For Greg Short, summer means fielding complaints from employees. Mr. Short is Maintenance Supervisor for Agri-Fab (Sullivan, Illinois), a major manufacturer of small lawn trailers and accessories. The company supplies to retailers like Lowe’s and others companies. As Mr. Short says, “If it can be attached to a Sears lawn mower, we make it.”
Housed in a metal building, Agri-Fab employees cook under the hot summer sun. To ease the situation, the company bought floor fans and column fans. Mr. Short says the floor fans were a disaster. He remembers how the fans would get dirty or run over by fork-lifts. Additionally, they were used so much they would eventually break. The fans were always in the shop being repaired. If the fans couldn’t be repaired, they had to be replaced.
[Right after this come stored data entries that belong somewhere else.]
Machine-learning estimates, not calculations

According to ML-HSE06, interstitial Ta diffusion in SnO2 (space group P42/mnm) (rutile, charge +1) has a migration enthalpy of 1.53 eV.
According to ML-estimated HSE06, migration of interstitial Lu in AlAs (space group F-43m) (zinc-blende, charge +1) has a hopping barrier for long-range diffusion of 1.65 eV.
At the estimated HSE06 level, F atom at an interstitial site in charge state +1 in GaN (space group P63mc) (wurtzite) shows a diffusion barrier of 2.21 eV.
At the estimated r2SCAN level, In on the Zr site paired with a Zr vacancy in ZrN (rock-salt) shows a diffusion barrier of 3.86 eV.
At the estimated r2SCAN level, the Be interstitial [0] in Cu2O (cuprite) shows a migration barrier of 0.8 eV.
According to ML-estimated HSE06, Zr_int carrying total charge +2 in TiO2 (space group P42/mnm) (rutile) has a migration barrier of 1.78 eV.
According to surrogate r2SCAN, Au substituting C and migrating via a C vacancy, q = -1 in C (diamond-cubic) has a migration enthalpy of 9.7 eV.
According to surrogate r2SCAN, vacancy-assisted Cd on Si sites (with V_Si) with charge +2 in SiC (space group F-43m) (3C) has a kinetic barrier to long-range diffusion of 4.86 eV.
According to ML-predicted r2SCAN, the Mn interstitial in charge state +3 in ZnO (wurtzite) has a long-range migration barrier of 0.89 eV.
According to ML-predicted r2SCAN, substitutional Te on the Cu sublattice diffusing with a Cu vacancy in fcc Cu has a migration barrier of 0.86 eV.
According to surrogate HSE06, As(i)^+5 in HfO2 (space group P21/c) (monoclinic) has a migration barrier of 2.98 eV.
According to ML-estimated HSE06, La substituting Si and migrating via a Si vacancy in the -1 charge state in silicon has a long-range migration barrier of 2.48 eV.
According to ML-r2SCAN, F on the O site paired with a O vacancy in charge state +1 in SrTiO3 (tetragonal) has a migration barrier of 1.66 eV.
At the ML-predicted r2SCAN level, Ba migration by the vacancy mechanism in ZrO2 (space group P42/nmc) (tetragonal, on Zr's site, paired with a vacancy of Zr, charge -6) shows a migration barrier of 3.13 eV.
At the ML-r2SCAN level, the +4 state of Si in interstitial configuration in rhombohedral LaAlO3 shows an energy barrier for diffusion (excluding formation) of 2.14 eV.
According to ML-predicted r2SCAN, the Ge interstitial in the -2 charge state in Al2O3 (space group C2/m) (θ-phase) has a diffusion barrier of 0.61 eV.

Source of all values: a machine-learned model estimating the named method's output, not calculations or measurements. Some random noise has been added.

Question: For SnO2 (P42/mnm) containing H at an interstitial site and Si occupying one O site as nearest neighbours, what is the pair stabilization energy (energy saved by combining two neutral defects into a neutral complex) in ML-estimated HSE06? Answer: about -0.03 eV.
As for the nearest-neighbour pair of C at a site normally held by O and Te substituting for O in In2O3 (Ia-3), the defect-pair binding energy (all species neutral, positive for attraction) with ML-estimated HSE06 comes out at about 1.4 eV.
Our ML-estimated HSE06 estimate of the pair binding strength (energy by which the neutral pair lies below its separate neutral constituents) for interstitial Ni and W occupying one Si site in adjacent positions in the 4H-SiC lattice is about 2.87 eV.
What does ML-estimated HSE06 give for the defect-pair binding energy (all species neutral, positive for attraction) of P on the Al sublattice immediately neighbouring an interstitial Na atom in wurtzite AlN? 1.0 eV.
In ML-estimated HSE06, the neutral binding energy (referenced to the two isolated neutral defects, positive if pairing is favoured) associated with the 1NN complex of an interstitial Ag atom with one Mn atom in an interstitial position in ZrO2 (P21/c) is 0.6 eV.
The binding energy (energy released when two neutral defects form a neutral pair) obtained with ML-estimated HSE06 for a defect pair in HfO2 (P21/c) with the Al interstitial next to the Mn_i defect is about -0.22 eV.
The ML-estimated HSE06 functional places the binding energy (drop in energy from two distant neutral defects to one neutral pair) for an interstitial vanadium atom paired with Mg occupying one C site at nearest-neighbour distance in diamond at about 7.2 eV.
Turning to Au at an interstitial site and the As-on-S substitution on neighbouring sites in bulk 2H-WS2, the ML-estimated HSE06 neutral-pair binding energy amounts to about 0.6 eV.
Modelling Sb at a site normally held by O next to a single Ta atom replacing Si in orthorhombic Si2N2O with ML-estimated HSE06, one finds that the neutral-pair binding energy is 3.0 eV.
With ML-estimated HSE06, the complex binding energy (sum of the two neutral formation energies minus that of the neutral pair) for the Na_i defect paired with an extra vanadium atom between lattice sites at nearest-neighbour distance in β-Ga2O3 is 0.7 eV.
Q: What is the ML-estimated HSE06 pair stabilization energy (energy saved by combining two neutral defects into a neutral complex) for one vanadium atom in place of a host Zn atom as a nearest neighbour of an extra Zr atom between lattice sites in ZnTe (F-43m)? A: 1.47 eV.

Machine-learning estimates, not calculations

| Compound | Functional | Remark | Result |
|---|---|---|---|
| CdZnTe₂(100) [zincblende (110)] deposited on CaPtO₃(110) | surrogate r2SCAN+rVV10 | - | ideal work of separation (W_sep) 1.2 J/m2 |
| Y₂C₃(100) deposited on cubic GeTe(100) | surrogate r2SCAN+rVV10 | this method failed a lab check: work of separation | ideal work of separation (W_sep) 1.6 J/m2 |
| As(0001) deposited on Tb₂O₂Te(101) | surrogate r2SCAN+rVV10 | this method failed a lab check: work of separation | ideal work of separation (W_sep) 0.5 J/m2 |
| Mg(101̄0) deposited on AgGaS₂(101) | surrogate r2SCAN+rVV10 | this method failed a lab check: work of separation | ideal work of separation (W_sep) 1.4 J/m2 |
| NiB(010) deposited on TaTe₄(100) | surrogate r2SCAN+rVV10 | - | ideal work of separation (W_sep) 1 J/m2 |
| P-4m2 Si3Ge(110) [diamond structure (100)] on I41/a SrZnF4(001) | surrogate r2SCAN+rVV10 | - | ideal work of separation (W_sep) 0.8 J/m2 |
| Bi₂O₂Se(101) deposited on PbS(111) | surrogate r2SCAN+rVV10 | - | ideal work of separation (W_sep) 0.3 J/m2 |
| Ba₂In₂O₅(100) deposited on ZnTe(100) | surrogate r2SCAN+rVV10 | - | ideal work of separation (W_sep) 2.4 J/m2 |
| PdSe₂(001) deposited on ZnIn₂Se₄(001) | surrogate r2SCAN+rVV10 | - | ideal work of separation (W_sep) 0.5 J/m2 |
| Pr(0001) deposited on CaO₂H₂(0001) | surrogate r2SCAN+rVV10 | this method failed a lab check: work of separation | ideal work of separation (W_sep) 0.8 J/m2 |
| ilmenite-type CaSnO₃(101̄4) deposited on Bi₂Al₄O₉(100) | surrogate r2SCAN+rVV10 | - | ideal work of separation (W_sep) 0.5 J/m2 |
| Cu₂SnTe₃(121) deposited on Ta₅Si₃(101) | surrogate r2SCAN+rVV10 | - | ideal work of separation (W_sep) 2.8 J/m2 |
| I4/mmm In(110) on P4/nmm LaOF(001) | surrogate r2SCAN+rVV10 | this method failed a lab check: work of separation | ideal work of separation (W_sep) 0.5 J/m2 |
| CuBSe₂(101) deposited on BaSiF₆(112̄0) | surrogate r2SCAN+rVV10 | - | ideal work of separation (W_sep) 0.3 J/m2 |
| bcc W(110) deposited on Ba₃W₂O₉(011̄2) | surrogate r2SCAN+rVV10 | this method failed a lab check: work of separation | ideal work of separation (W_sep) 0.9 J/m2 |
| W₂C(111) deposited on NdPdBi(110) | surrogate r2SCAN+rVV10 | this method failed a lab check: work of separation | ideal work of separation (W_sep) 2.7 J/m2 |
| Os(0001)/Si-terminated La₂SiO₅(010) (X1 oxyorthosilicate structure) interface | surrogate r2SCAN+rVV10 | this method failed a lab check: a work of adhesion's change between two substrates | separation work 1.1 J/m2 |
| RuAl(100) deposited on ScGe(001) | surrogate r2SCAN+rVV10 | - | ideal work of separation (W_sep) 4.7 J/m2 |
| K₂PdCl₄(001) deposited on K₂PdCl₆(100) | surrogate r2SCAN+rVV10 | - | ideal work of separation (W_sep) 0.6 J/m2 |
| Fd-3m TiW(111) [bcc (111)] on Pm-3m LuMg(111) | surrogate r2SCAN+rVV10 | - | ideal work of separation (W_sep) 3.5 J/m2 |
| Im-3m Ra(110) on R-3c LaAlO3(10-14) | surrogate r2SCAN+rVV10 | this method failed a lab check: work of separation | ideal work of separation (W_sep) 0.9 J/m2 |
| Ni(001)/YOF(0001) (rhombohedral oxyfluoride structure) interface | surrogate r2SCAN+rVV10 | this method failed a lab check: a work of adhesion's change between two substrates | separation work 0.7 J/m2 |
| Li(100) deposited on SrMg(110) | surrogate r2SCAN+rVV10 | - | ideal work of separation (W_sep) 0.9 J/m2 |
| I4/mmm TiAl3(001) on P-3m1 Sm2O2S(01-11) | surrogate r2SCAN+rVV10 | this method failed a lab check: work of separation | ideal work of separation (W_sep) 1.6 J/m2 |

Mr. Short says the company wouldn’t consider air conditioning the facility. Installation and energy costs made it an impractical and expensive proposition. The company looked into installing a misting system to cool down the roof, but it didn’t make a lot of sense. “It used a lot of water,” says Mr. Short. “The return in cooling and in our investment wouldn’t have been worth it.”
As Mr. Short researched the misting system, he stumbled onto Big Ass Fans (Lexington, Kentucky). These high-volume fans have diameters that range from 8 to 24 feet and operate at low speeds to produce high cooling results.
Mr. Short was intrigued by the large fan concept and did some more research. Each fan generates a 20-foot column of air beneath it. But it’s not the column of air that is the fan’s key to success. When the fan’s air column hits the floor, its deep air jet radiates out in all directions. As the jet moves out from the center and hits walls and partitions, air moves to the ceiling and recirculates through the fan. This creates convection-like currents that gain momentum with time. If several fans are mounted near one another in a very large space, the adjacent floor jets act like vertical partitions and improve the impact of each individual fan.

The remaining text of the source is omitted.